While she has been a New York resident for the last year, she still has many highly supportive relatives in the White Rock-South Surrey who are cheering her on, she said.

And although her mother now lives in Vancouver, her father and brother live just on the Surrey side of North Bluff Road, and a large extended family is also still in the area, she added.

“There’s a lot of us around,” she laughed.

Getting into acting was the result of a series of serendipitous steps, she said – not any grand plan.

A brief involvement with a small production company opened her eyes to the possibilities of film, she said, and, subsequently, a family friend involved in the industry was able to get her a job as a production assistant on Vancouver movie sets.

“My whole world changed,” she said, adding that it set her on a new path – pursuing acting as a career.

“It was a happy accident of circumstances that changed my life – it seems that my life has worked out that way.”

The life of a P.A. would not, on the face of it, seem a way into the acting profession.

“As a P.A. on big-budget films, I was literally sweeping up cigarette butts at first,” she said. “Luckily, I’m quite chatty – I’m a people person – so I ended up getting promoted to assisting people higher up in the business, including a handful of very successful actors.”

One of these was actor-producer-director Vincent D’Onofrio (Jurassic World, The Cell, Men In Black, Full Metal Jacket) who studied at the Actors’ Studio and the American Stanislavski Theatre and made his Broadway debut in 1984.

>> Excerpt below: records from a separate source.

{"compound": "ordered ZrS₁.₅Se₀.₅", "space_group": "Cm, #8", "method": "vdW-DF-C09", "remark": "doubtful", "electronic DOS in a window of about ±0.2 eV centered on the Fermi energy [states/eV per atom]": 0.471}
{"compound": "ZnPt₂Si₂", "space_group": "P-3m1, #164", "system": "P = 8 GPa", "method": "r2SCAN", "average volume per atom [Å³/atom]": 14.9}
{"compound": "C₄H₃OsO₄P", "space_group": "Cc, #9", "method": "M06-2X", "theoretical band gap [eV]": 6.90}
{"compound": "Ga₃CuPd₄Ce₂", "space_group": "P-4m2, #115", "method": "r2SCAN", "remark": "doubtful", "formation energy per atom [eV atom⁻¹]": -0.74}
{"compound": "Ga₂InY₂N₅", "space_group": "I4mm, #107", "method": "r2SCAN", "theoretical band gap [eV]": 0.84}
{"compound": "iridium diselenide", "space_group": "P4₂/mnm, #136", "method": "MACE-MPA-0 (machine-learned potential)", "average volume per atom [Å³/atom]": 21.3, "expt.": "IrSe2 (Pnma): volume = 19.35 Å³/atom (diffraction)"}
{"compound": "BaAl2SnO6", "space_group": "P4/mmm", "system": "at 4 GPa", "method": "PET-OMat-S (machine-learned potential)", "average volume per atom [Å³/atom]": 10.9}
{"compound": "Ag₃BrI₂", "space_group": "Imm2, #44", "method": "LDA", "B_0 [GPa]": 42}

formula & space group & case & theory & ε$_{zz}$ (z normal to the (0001) plane) [%] \\
\hline
rhombohedral CrFe$_3$O$_6$ & R3 & +1% biaxial strain in the (0001) plane & PBE & -0.903 \\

He also teaches and sponsors a scholarship at the Strasberg institute – named for the legendary acting teacher who worked with such stars as Anne Bancroft, Dustin Hoffman, Montgomery Clift, James Dean, Marilyn Monroe, Jane Fonda, Julie Harris, Paul Newman, Ellen Burstyn, Al Pacino, Robert De Niro, Geraldine Page and Eli Wallach.

“He became my acting mentor,” Torres said, adding that she traces her interest in acting to the example set by D’Onofrio – long considered an ‘actor’s actor’ in the business for his intensity, presence, and versatility.

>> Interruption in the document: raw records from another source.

With DFT-PBEsol, we obtain for the (112̄0) surface plane of α-GeTe (R3m) (4.2 Å slab) (remark: doubtful: it includes the strain energy of another functional's geometry) a surface formation energy of 0.30 J m-2.

Calculations on the (101̄0) surface plane of wurtzite GaAs (P6₃mc) (7.0 Å slab) with DFT-PBE yield a surface formation energy of 0.47 J m-2. Experimentally, GaAs (F-43m) has a surface energy of 0.87 J/m² ((110) face, fracture energy, fracture experiments).

With PBE+D3, we obtain for the (0001) surface of alpha-Ga2O3 (R-3c) (4.5 Å film) (remark: doubtful: it includes the strain energy of another functional's geometry) a surface formation energy of 1.25 J m-2.

With DFT-r2SCAN, we obtain for the (100) surface plane of Ti₄NbN₅ (I4/m) (13.5 Å slab) (remark: doubtful: it includes the strain energy of another functional's geometry) a surface formation energy of 1.94 J m-2.

Calculations on the (101̄0) surface plane of ReRu (R3̄m) (3.9 Å slab) with DFT-PBEsol yield a surface formation energy of 3.43 J m-2.

Calculations on the (001) surface of Ru (Fm-3m) (5.6 Å film) with DFT (LDA) (remark: doubtful: it includes the strain energy of another functional's geometry) yield a surface formation energy of 3.83 J m-2.

With MACE-MPA-0 (machine-learned potential), we obtain for the (110) surface plane of Ta₂O₅ (Cmmm) (11.0 Å slab) a surface formation energy of 0.59 J m-2.

Calculations on the (100) surface plane of ZrPtSi₂ (Pmn2₁) (8.1 Å slab) with optB86b-vdW (remark: doubtful: it includes the strain energy of another functional's geometry) yield a surface formation energy of 1.42 J m-2.

With DFT-PBE, we obtain for the (100) surface of PtPdSi2 (Pmn21) (3.6 Å film) (remark: doubtful: it includes the strain energy of another functional's geometry) a surface formation energy of 1.29 J m-2.

Calculations on the (100) surface of beta-Li2SO4 (P21/c) (8.1 Å film) with r2SCAN+D4 (remark: doubtful: it includes the strain energy of another functional's geometry) yield a surface formation energy of 0.40 J m-2.

With DFT-r2SCAN, we obtain for the (110) surface plane of NiCu₂ (Fm3̄m) (11.3 Å slab) a surface formation energy of 1.47 J m-2.

With MACE-MPA-0+D3(BJ) (machine-learned potential), we obtain for the (0001) surface of ScInO3 (R-3) (4.8 Å film) a surface formation energy of 1.67 J m-2.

“He was teaching a class on method acting in Vancouver and invited me to sit in on it. I was so moved by the talented people in that room– they were incredible. I’d never seen anything that jumped out at me and pulled at my heart strings that way. I said ‘I think I want to do this.’”

After a year and a half of classes at Vancouver’s Rail Town Acting Studio, she felt ready to apply for the D’Onofrio scholarship to the Strasberg institute, she said – and won it.

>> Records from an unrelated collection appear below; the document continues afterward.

According to DFT (PBE), ScAl2N3 (P-3m1, no. 164) has a lattice constant a of 3.505 angstrom, a c-axis lattice parameter of 12.68 angstrom, a density of 3.469 g cm⁻³, an average nearest-neighbor distance of 2.004 angstrom and a minimum interatomic distance of 1.986 angstrom.
According to MS2, BiNbTe4 (Imma, no. 74) (remark: doubtful: it includes the strain energy of another functional's geometry) has a formation energy from the elements of -0.2 eV/atom.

Calculated properties

With LAK on r2SCAN geometries, we obtain for an O atom (bonded to 3 Zn; to 1 In and 3 Zn without the defect; 2.10 Å from the defect) at interstitial H (charge +1; as a hydroxyl; nearest metals Zn at 2.4 Å, In at 2.7 Å, In at 2.9 Å, Zn at 2.9 Å and In at 2.9 Å) in amorphous-phase InGaZnO4 (remark: such values missed their lab check; a learned potential made the glass; includes a lasting rearrangement of the glass) a quadrupole coupling C_Q of ¹⁷O of 2.31 MHz.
Calculated properties

| compound | space group | case | method | result |
|---|---|---|---|---|
| tetragonal ordered Sr$_{2}$AlTa$_{0.5}$Nb$_{0.5}$O$_{6}$ | I4/mmm, #139 | - | GGA-PBE | Voigt–Reuss–Hill shear modulus 108.0 GPa; VRH Young's modulus 265.9 GPa; single-crystal elastic constant C11 326.3 GPa; single-crystal elastic constant C12 100.6 GPa; single-crystal elastic constant C13 95.22 GPa |
| tetragonal Sn$_{3}$CuO$_{4}$ | P4mm, #99 | -1.6% biaxial strain parallel to (100) | PBE+D3(BJ) | electronic DOS in a window of about ±0.2 eV centered on the Fermi energy 0.216 states/eV per atom; spin polarization near the Fermi level -1.81 %; highest spin moment of any atom 0.450 Bohr magnetons; strain energy 3.512 meV per atom; average in-plane stress (σ$_{xx}$ + σ$_{yy}$)/2 (tensile > 0) -1.859 GPa |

“I’m the kind of person that, when I know what I want, I don’t stop until I get it,” she said.

What she found at the Strasberg institute, she said, was a safe space to develop as an actor and grow as a human being.

“I have to give (the institute) so much credit,” she said. “They welcomed me with open arms. It’s a small group, but it’s amazing what they do – they have students from all over the world.”

As an advocate of The Method, she hopes to eventually audition for the Actors Studio, she said. In the meantime, she’s cutting her teeth on any suitable acting work that comes her way – including a number of independent film projects.

“Method acting is known for many things, but it lends itself to a naturalistic style of performance,” she noted.

“It’s coming from within you – it’s internal, not just about being loud or big. We actually get a lot of training in technique – I’ve taken classes in voice production and classes in singing, for example.

“But what it does allow you to do is go to places in your life that fuel your performance in the scene,” she said.